A full-time driver, who asked to remain anonymous, told Insider that he worried primarily about his pension and health benefits. He said he could not afford to strike, but he also said he was at the mercy of the package handlers, who outnumber him by a factor of 20: UPS employs only about 400 full-time drivers in the Louisville area.
Hoffa’s team told Insider that the opposition from the leaders of Local 89 has nothing to do with any provisions in the agreement.
Denis Taylor, director of the Teamsters Package Division and co-chair of the Teamsters UPS National Negotiating Committee, told Insider via email that “political detractors” have opposed the agreement since negotiations began in January.
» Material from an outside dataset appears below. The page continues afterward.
such tops about 0.2 eV (15%) under CCSD(T)'s, so their agreement doesn't bound the error. A typical value is also unsure by about 0.2 eV (11 to 27%), from the choice of bonds. In films with a metal, a harder search moved values by up to 0.4 eV (about half their size), and a large molecule's typical ones by far more."], "members": [{"member": "hydrogenated amorphous silicon carbide (SiC:H) with 42% H", "note": "It's over 3 bonds.", "r²SCAN+rVV10": -0.78, "r²SCAN": -0.67, "rev-vdW-DF2": -0.68, "PBE0-D3(BJ)": -0.61}, {"member": "hydrogenated amorphous silicon carbonitride (SiCN:H) with 21% H", "note": "It's over 3 bonds. The potential found a path of this reaction's own at only 19 of 30 random bonds.", "r²SCAN+rVV10": -0.89, "r²SCAN": -0.77, "rev-vdW-DF2": -0.78, "PBE0-D3(BJ)": -0.74}, {"member": "hydrogenated amorphous silicon carbonitride (SiCN:H) with 39% H", "note": "It's over 3 bonds.", "r²SCAN+rVV10": -1.06, "r²SCAN": -0.96, "rev-vdW-DF2": -0.95, "PBE0-D3(BJ)": -0.89}, {"member": "hydrogenated amorphous silicon nitride (SiN:H) with 20% H", "note": "It's over 3 bonds.", "r²SCAN+rVV10": -1.13, "r²SCAN": -1.02, "rev-vdW-DF2": -1.01, "PBE0-D3(BJ)": -0.96}, {"member": "hydrogenated amorphous silicon, with 10% H", "note": "It's over 3 bonds.", "r²SCAN+rVV10": -0.6, "r²SCAN": -0.5, "rev-vdW-DF2": -0.54, "PBE0-D3(BJ)": -0.44}, {"member": "silicon-rich hydrogenated amorphous silicon nitride (SiN:H) with 13% H", "note": "It's over 3 bonds.", "r²SCAN+rVV10": -1.09, "r²SCAN": -0.98, "rev-vdW-DF2": -0.97, "PBE0-D3(BJ)": -0.96}], "agreement": {"margin": 0.1, "all methods": {"on_each_member's_sign": {"agree": 6, "disagree": 0}, "on_each_pair's_order": {"agree": 11, "disagree": 0, "too_close_to_tell": 4}}, "r²SCAN against r²SCAN+rVV10": {"on_each_member's_sign": {"agree": 6, "disagree": 0}, "on_each_pair's_order": {"agree": 11, "disagree": 0, "too_close_to_tell": 4}, "mean_difference": 0.108, "mean_absolute_difference_as_percent_of_the_mean_size": 11.7, "mean_absolute_difference_in_changes_between_members_as_percent_of_their_mean_size": 3.5}, "rev-vdW-DF2 against r²SCAN+rVV10": {"on_each_member's_sign": {"agree": 6, "disagree": 0}, "on_each_pair's_order": {"agree": 11, "disagree": 0, "too_close_to_tell": 4}, "mean_difference": 0.103, "mean_absolute_difference_as_percent_of_the_mean_size": 11.2, "mean_absolute_difference_in_changes_between_members_as_percent_of_their_mean_size": 9.6}, "PBE0-D3(BJ) against r²SCAN+rVV10": {"on_each_member's_sign": {"agree": 6, "disagree": 0}, "on_each_pair's_order": {"agree": 12, "disagree": 0, "too_close_to_tell": 3}, "mean_difference": 0.158, "mean_absolute_difference_as_percent_of_the_mean_size": 17.1, "mean_absolute_difference_in_changes_between_members_as_percent_of_their_mean_size": 7.2}}}]}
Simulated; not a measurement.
{"formula": "LaNi6Zn6", "space_group": "Immm", "property": "orbital make-up of the electronic states", "method": {"name": "r²SCAN, with Löwdin's projections of the states", "program": "our DFT code", "known_error": "In our tests on 61 crystals, our DFT code and VASP agreed within 0.05 eV on a centre and 1 point on a share nine times in ten, but another choice of orbitals often changes a share by 10 to 60% of itself, and typically moves a centre by 0.1 eV, or by 0.3 for an early metal's d and 0.7 for a metal's p."}, "notes": ["Our DFT code projects the states on free atoms' orbitals, made orthogonal by Löwdin's method, and our own script averages over energy, so counts and shares are approximate.", "A shell's centre is the mean energy of the middle 80% of its filled states, over all its element's atoms, and its marks are the means around their 10% and 90% points. Its count includes its share of the bonds, so a formally empty shell has one too.", "In our tests against measurement (in arXiv:1505.05245 and arXiv:2007.11150), r²SCAN put the d states of Zn and Cd 1.6 to 3.2 eV too high.", "Energies are from the Fermi level, and states are counted down to −12 eV, or −17 for La 5d and Zn 3d. A shell may have gaps between its marks, so its centre is a mean and needn't be a level. Weight in a distant band can pull a mark far out, and the centre too.", "Densities of states are of both spins, and are converged to about 5%, except beside narrow peaks and in dips. Those at the Fermi level are averaged over about 0.1 eV, so beside a steep edge they take in its tail.", "The rest of the states lies in shells that aren't named, such as most elements' outer s, or in no orbital, as between the atoms. Most metals' empty p shells aren't projected on, so their neighbours' counts and shares take in part of that weight.", "The d shell of La is wide enough to take in part of the neighbours' states, so its weight in the filled states and at the Fermi level can be too high.", "The f shell of La is empty in the free atom, so its count is mixed in from other states, and its weight in the filled states and at the Fermi level depends much on the projection."], "values": {"filled_shells": {"La 5d": {"electrons_per_atom": 2.9, "centre_eV": -2.88, "lower_mark_eV": -6.4, "upper_mark_eV": -0.5}, "La 4f": {"electrons_per_atom": 0.2, "centre_eV": -1.89, "lower_mark_eV": -5.1, "upper_mark_eV": -0.4}, "Ni 3d": {"electrons_per_atom": 9.0, "centre_eV": -1.72, "lower_mark_eV": -3.2, "upper_mark_eV": -0.7}, "Zn 3d": {"electrons_per_atom": 10.0, "centre_eV": -7.44, "lower_mark_eV": -7.9, "upper_mark_eV": -7.0}}, "states_at_the_fermi_level_per_eV_per_atom": 0.48, "mean_states_per_eV_per_atom_in_ranges_from_the_fermi_level": {"−1.5 to 0 eV": 1.36, "−0.3 to 0 eV": 0.56, "0 to 0.3 eV": 0.44, "0 to 1.5 eV": 0.48}, "shares_at_the_fermi_level_percent": {"Ni 3d": 50, "La 5d": 11, "La 4f": 1, "Zn 3d": 1, "the rest": 37}, "states_at_the_fermi_level_per_eV_per_atom_of_its_element": {"La 5d": 0.68, "La 4f": 0.083, "Ni 3d": 0.52, "Zn 3d": 0.011}}, "structure": {"cell": {"a": 4.919, "b": 8.316, "c": 8.617}, "sites": [["La", "2a", 0, 0, 0], ["Ni", "4h", 0, 0.2656, 0.5], ["Ni", "8k", 0.25, 0.25, 0.25], ["Zn", "4g", 0, 0.3469, 0], ["Zn", "4i", 0, 0, 0.3541], ["Zn", "4j", 0.5, 0, 0.2141]], "relaxed_in": "r²SCAN", "starting_structure": "a calculated one from the Alexandria database"}, "ground_state": {"method": "r²SCAN", "program": "our DFT code", "energy_above_hull_meV_per_atom": 54, "magnetic_order": "none"}, "notes_on_the_results": {"notes": ["Within 1.5 eV of the Fermi level the density of states, per eV and atom and averaged over about 0.1 eV, is highest (2.60) at −0.80 eV. It stays above half of that from −2.48 to −0.63 eV, which reaches beyond those 1.5 eV. Within 1.5 eV of the Fermi level it is lowest (0.33) at +0.35 eV."]}, "run_times": {"this_property": ["Our DFT code, r²SCAN single point with density of states (13 atoms, 8×8×8 k-mesh, 15×15×15 k-mesh for the density of states): 76 s on 16 vCPUs (AMD EPYC)."]}}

“Unfortunately, some local union leaders have politicized the contract process,” Taylor said. “We’ve negotiated a $14.5 billion contract that continues to provide wage increases, full health care at no cost to the members and a defined-benefit pension plan for all members — part-time and full-time.”
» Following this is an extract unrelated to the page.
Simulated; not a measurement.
{"formula": "AgZn(SO4)2", "space_group": "C2/m", "property": "Bader charges", "method": {"name": "r²SCAN, with Bader's analysis of the density", "program": "our DFT code", "known_error": "In our tests on over 100 crystals, our DFT code's and VASP's mean charges of an element differed by 0.01 e in the median, and by about 0.3 e at most, in perchlorates, where our DFT code's match a calculation with all the electrons."}, "notes": ["Sites are numbered by element in the order of the structure's list, and are given only where an element's atoms differ by 0.05 e or more.", "A Bader charge is not an oxidation state: in a salt it's usually smaller, and in an alloy it also counts how the atoms share the space.", "Our own script averages the atoms' charges, and gives any maximum of the density on a bond between two like atoms of a non-metal or metalloid to those atoms.", "The remaining notes are on the crystal's structure and ground state.", "r²SCAN can choose the wrong magnetic order, or give one to a crystal that really has none."], "caution": "The crystal's structure or ground state is in some doubt; see the notes after the results.", "values": {"mean_charges_e": {"Ag": 1.17, "Zn": 1.52, "S": 4.09, "O": -1.36}, "charges_of_unlike_sites_e": {"O1": -1.39, "O2": -1.3, "O3": -1.37}, "mean_basin_volumes_Å3": {"Ag": 15.7, "Zn": 8.6, "S": 3.5, "O": 14.3}}, "structure": {"cell": {"a": 8.066, "b": 5.295, "c": 6.884, "beta": 92.79}, "sites": [["Ag", "2a", 0, 0, 0], ["Zn", "2c", 0, 0, 0.5], ["S", "4i", 0.3478, 0, 0.2678], ["O", "4i", 0.2392, 0, 0.4307], ["O", "4i", 0.2575, 0, 0.075], ["O", "8j", 0.0443, 0.2711, 0.7226]], "relaxed_in": "r²SCAN", "starting_structure": "a calculated one, made by putting other elements into a structure from the Materials Project or the Crystallography Open Database and relaxing it with the learned potential PET-OMat"}, "ground_state": {"method": "r²SCAN", "program": "our DFT code", "energy_above_hull_meV_per_atom": 7, "magnetic_order": "antiferromagnetic"}, "notes_on_the_results": {"notes": ["The remaining notes are on the crystal's structure and ground state.", "Without a U, the gap in r²SCAN of a compound with moments on an open d shell can be several times too narrow."]}, "run_times": {"this_property": ["Our DFT code, r²SCAN single point with Bader charges (24 atoms, 294 k-points, spin-polarised): 74 s on 16 vCPUs (AMD EPYC)."]}}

But Hoffa’s team also may be feeling the heat. While Hoffa easily won elections in 2011 and 2016, garnering more than 60 percent of the vote each time, his margin of victory shrank to 4 percentage points when he faced Zuckerman in 2016.
Zuckerman in May announced that in 2021 he would run for the Teamsters’ No. 2 spot, on a ticket with Sean O’Brien, president of Local 25, in Charlestown, Mass., who plans to replace Hoffa. O’Brien could not be reached.
Zuckerman told Insider that the national negotiating leaders are simply trying to gloss over their failure to negotiate a good agreement by blaming union politics for any opposition to the deal.
“Denis Taylor needs to blame somebody for negotiating a bad contract,” he said.
The Hoffa and Zuckerman teams have had several run-ins this year. In May, teamstersunited.org, an anti-Hoffa faction of the Teamsters, reported that Taylor had thrown three members off the UPS national Negotiating Committee, including Thompson, who is Zuckerman’s VP at Local 89 in Louisville. Teamstersunited.org called the event a “Friday morning massacre.”
Zuckerman said Thursday that even high-ranking national union officials rejected the national agreement, and opposition among members does not stop at the borders of Kentucky or Massachusetts.
All along the East Coast, from Florida to New England, members will reject this deal, he said. And he predicted members also would vote against it in places including Wisconsin and Texas.
“Our folks will reject it,” Zuckerman said, “in big numbers.”
Taylor said he’s sure the Teamsters will approve the deal.
“We anticipate that the members will see beyond the politics and ratify an agreement that protects and rewards them for the next five years,” he said.